→ YOUR OBJECTIVE
Name all the people mentioned in the text about Laurence Duggan, listing each person once by the full name used when they first appear.

→ GIVEN TEXT

Elizabeth Bentley and Whittaker Chambers both named Laurence Duggan as a Soviet spy when they testified before the House of Un-American Activities Committee (HUAC). Hede Massing had also told FBI agent, Robert J. Lamphere, that Duggan had provided secret documents to NKVD agents. Lamphere pointed out in The FBI-KGB War (1986): "The previous summer Elizabeth Bentley and Whittaker Chambers had testified before the House Un-American Activities Committee, and the shock waves from their testimony still held the headlines. In those hearings Chambers had made allegations about Alger Hiss, and when the HUAC started looking into Hiss, one of the names that came up was Laurence Duggan, a former colleague of Hiss's at the State Department who was now president of the Institute of International Education. That development hadn't surprised me, because I knew of Larry Duggan-Hede Massing had recruited him to spy for the KGB, and had told me (rather reluctantly) that she'd done so." (36)

→ DATA BLOCK
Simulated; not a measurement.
{"formula": "Bi2CdRhO6", "space_group": "R3", "property": "Bader charges", "method": {"name": "r²SCAN, with Bader's analysis of the density", "program": "our DFT code", "known_error": "In our tests on over 100 crystals, our DFT code's and VASP's mean charges of an element differed by 0.01 e in the median, and by about 0.3 e at most, in perchlorates, where our DFT code's match a calculation with all the electrons."}, "notes": ["A Bader charge is not an oxidation state: in a salt it's usually smaller, and in an alloy it also counts how the atoms share the space.", "Our own script averages the atoms' charges, and gives any maximum of the density on a bond between two like atoms of a non-metal or metalloid to those atoms.", "Electrons between the atoms, as in an electride, count as an atom's unless the density has a maximum there.", "The values leave out spin–orbit coupling.", "The remaining notes are on the crystal's structure and ground state.", "Without a U, r²SCAN can turn an insulating oxide or halide with moments into a metal.", "The magnetic orders were compared without spin–orbit coupling, which is strong on Rh, and can change which is lowest.", "r²SCAN can give a metal moments that are too large, or that the real one lacks, and can choose the wrong order."], "caution": "The crystal's structure or ground state is in some doubt; see the notes after the results.", "structure": {"cell": {"a": 5.763, "c": 14.294}, "sites": [["Bi", "3a", 0, 0, 0], ["Bi", "3a", 0, 0, 0.4903], ["Cd", "3a", 0, 0, 0.2235], ["Rh", "3a", 0, 0, 0.7043], ["O", "9b", 0.069, 0.3384, 0.774], ["O", "9b", 0.085, 0.6976, 0.2815]], "relaxed_in": "r²SCAN", "starting_structure": "a calculated one from the Alexandria database"}, "values": {"mean_charges_e": {"Bi": 1.96, "Cd": 1.3, "Rh": 1.53, "O": -1.13}, "mean_basin_volumes_Å3": {"Bi": 18.1, "Cd": 14.2, "Rh": 11.5, "O": 12.5}}, "ground_state": {"method": "r²SCAN", "program": "our DFT code", "energy_above_hull_meV_per_atom": 67, "magnetic_order": "ferromagnetic"}, "notes_on_the_results": {"notes": ["The remaining notes are on the crystal's structure and ground state.", "The Rh ions lie on a symmetry axis and, by a rough count from the net moment, may have their d level partly filled, and no run started from a Jahn–Teller distortion that alternates from ion to ion. So r²SCAN could have missed a gap that needs such a distortion, or an order of the orbitals or charges.", "Spin–orbit coupling takes the ground state's density of states at the Fermi level from 0.17 to 0.22 per eV per atom."]}, "run_times": {"this_property": ["Our DFT code, r²SCAN single point with Bader charges (10 atoms, 1,024 k-points, spin-polarised): 68 s on 16 vCPUs (Intel Xeon)."]}}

→ RESULT
Elizabeth Bentley, Whittaker Chambers, Laurence Duggan, Hede Massing, Robert J. Lamphere, Alger Hiss